Dear SHA Community,
The week began with the biennial Prizmah Conference. One thousand Jewish Day School professionals and lay leaders from around North America gathered in Denver to learn from each other and to learn from experts in school management and educational administration. I am proud to have represented our school together with five SHA representatives - K-8 Principal Kerri Stern, Dean of MS Sara Weiss, Development Director Benjamina Menashe, President Karen Naggar and Vice President Ben Lipman.
I want to give a huge acknowledgement to Ms. Stern and Morah Sara for being selected to deliver a presentation highlighting the strength of our Middle School and its culture.
We are also thrilled to be partnering with Northwest Yeshiva High School this week in hosting a cohort of five very special students from Yeshiva University’s MafTEACH program. Students in this program have expressed interest in pursuing Jewish education as a profession. While at SHA this week, the students have taught model lessons and received feedback, met with administrators and teachers, talked with students and toured the school. We are so proud that two SHA alumni Al Benoliel and Naftali Katsman are members of this unique cohort. For those of you who are in Seward Park this Shabbat, please look for the students and welcome them to Seattle!
This coming week is Martin Luther King Jr. Holiday and we do not have school on Monday, January 16. Please consider participating in a MLK Day related activity - here are some events in the Seattle area.
A quick note to parents if you would like to walk your children into school in the morning, please use a designated parking space instead of parking on the curbside as it is a busy time and families need to drive through to exit the parking lot.
A message on this week’s perasha, Perashat Shemot:
Hashem employed a series of miracles in freeing His people from Egypt. These miracles began with the signs that Moshe showed Paroh and his magicians and culminated with the Egyptians drowning in the Red Sea. The Torah refers to these miracles in different ways.

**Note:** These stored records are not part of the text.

[PBEsol] tetragonal ordered PbSe0.5S0.5 [P4/nmm], m/n superlattice, m = 2, n = 2: compression modulus = 56 GPa
[SevenNet-0 (machine-learned potential)] rhombohedral Cr3Mo3Ge2 [R32], m/n superlattice, m = 1, n = 1: compression modulus = 232 GPa
[CHGNet 0.3.0 (machine-learned potential)] zinc-blende HgSe [F-43m]: compression modulus = 45 GPa [measured: bulk modulus 51.7 GPa (zincblende)]
[PBEsol] Hg3S2Se [Cc]: compression modulus = 57 GPa
[PET-OMAD-S (machine-learned potential)] trigonal TiNbPd4Al2 [P-3m1], m/n superlattice, m = 2, n = 2: compression modulus = 165 GPa
[PET-OMat-S (machine-learned potential)] tetragonal Nb6GeSb [P-4m2], m/n superlattice, m = 2, n = 2: compression modulus = 160 GPa
[PBEsol] rhombohedral CsScO2 [R-3m]: compression modulus = 103 GPa
[PET-OMat-S (machine-learned potential)] rhombohedral Rh2PtAl4 [R-3m]: compression modulus = 159 GPa
[SevenNet-0 (machine-learned potential)] orthorhombic FePtMn2Co2Ni2 [Amm2], m/n superlattice, m = 1, n = 1: compression modulus = 114 GPa
[SevenNet-l3i5 (machine-learned potential)] monoclinic Au4TiCu [C2/m], m/n superlattice, m = 2, n = 2: compression modulus = 134 GPa
[PBEsol] CdHgSe2 [P-4m2], 2 + 2 superlattice: compression modulus = 52 GPa
[PET-OMat-S (machine-learned potential)] monoclinic ordered InSb0.25As0.5P0.25 [Cm], m/n superlattice, m = 1, n = 1: compression modulus = 46 GPa
[SevenNet-l3i5 (machine-learned potential)] orthorhombic ordered Ba0.5Sr0.5AuP [Pmm2], m/n superlattice, m = 2, n = 2: compression modulus = 53 GPa
[PET-OMat-S (machine-learned potential)] hexagonal BaCuSb [P63/mmc]: compression modulus = 45 GPa
[PBEsol] tetragonal Cu2PdAuSn2 [P4/nmm], m/n superlattice, m = 2, n = 2: compression modulus = 121 GPa
[r2SCAN] tetragonal Nb2CoIrSi2 [P-4m2], m/n superlattice, m = 2, n = 2: compression modulus = 211 GPa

The Torah describes these miracles as signs and wonders and also describes them as great judgments? What is the difference between these two descriptions?
HaRav HaGaon Eliyahu MiVilna, the GR”A, explains that when Hashem saves His people from their enemies who rise up against them, He first redeems the Jewish People and does good to them. Only afterwards does Hashem take vengeance against their enemy. For example, in Egypt, Hashem first redeemed the Jewish People and only afterwards did He destroy the Egyptians at the Red Sea.
The GR”A continues and explains that this pattern also occurred in Persia during the time of Haman – first, Hashem made Mordechai successful and only afterwards was Haman’s “lot drawn”.
The GR”A explains that there is an important reason for this pattern in the destruction of the enemies of the Jewish People – the enemy should see the greatness of the Jewish People and that Hashem is Lord over all.
Parenthetically, Hitler and most Nazi leaders, yemach shemam vezichram, witnessed the liberation of the concentration camps before they met their demise. By Hitler’s death on April 30, 1945, Bergen-Belsen, Auschwitz, Buchenwald and many of the other concentration camps had been liberated by either the Soviets, Americans or British. Hitler and his ilk witnessed the liberation of the Jew.
This idea explains the difference between signs and wonders and great judgments. The miracles that Hashem performed in redeeming the Jewish People from Egypt had two goals. First, the miracles demonstrated to the Egyptians and to the world that Hashem is Omnipotent – He is Master. This goal is conveyed by signs and wonders.
However, there was another aim of the miracles – to punish the wicked. This is described by great judgments. In Hashem’s infinite wisdom, these miracles accomplished the two aims of saving the Jewish People and exacting punishment on our oppressor – the Egyptians.
This idea teaches that the things that happen in the world have different audiences and are seen from multiple perspectives or frameworks. Let us consider this idea when we study the world - we will be open to learning even more from the world around us.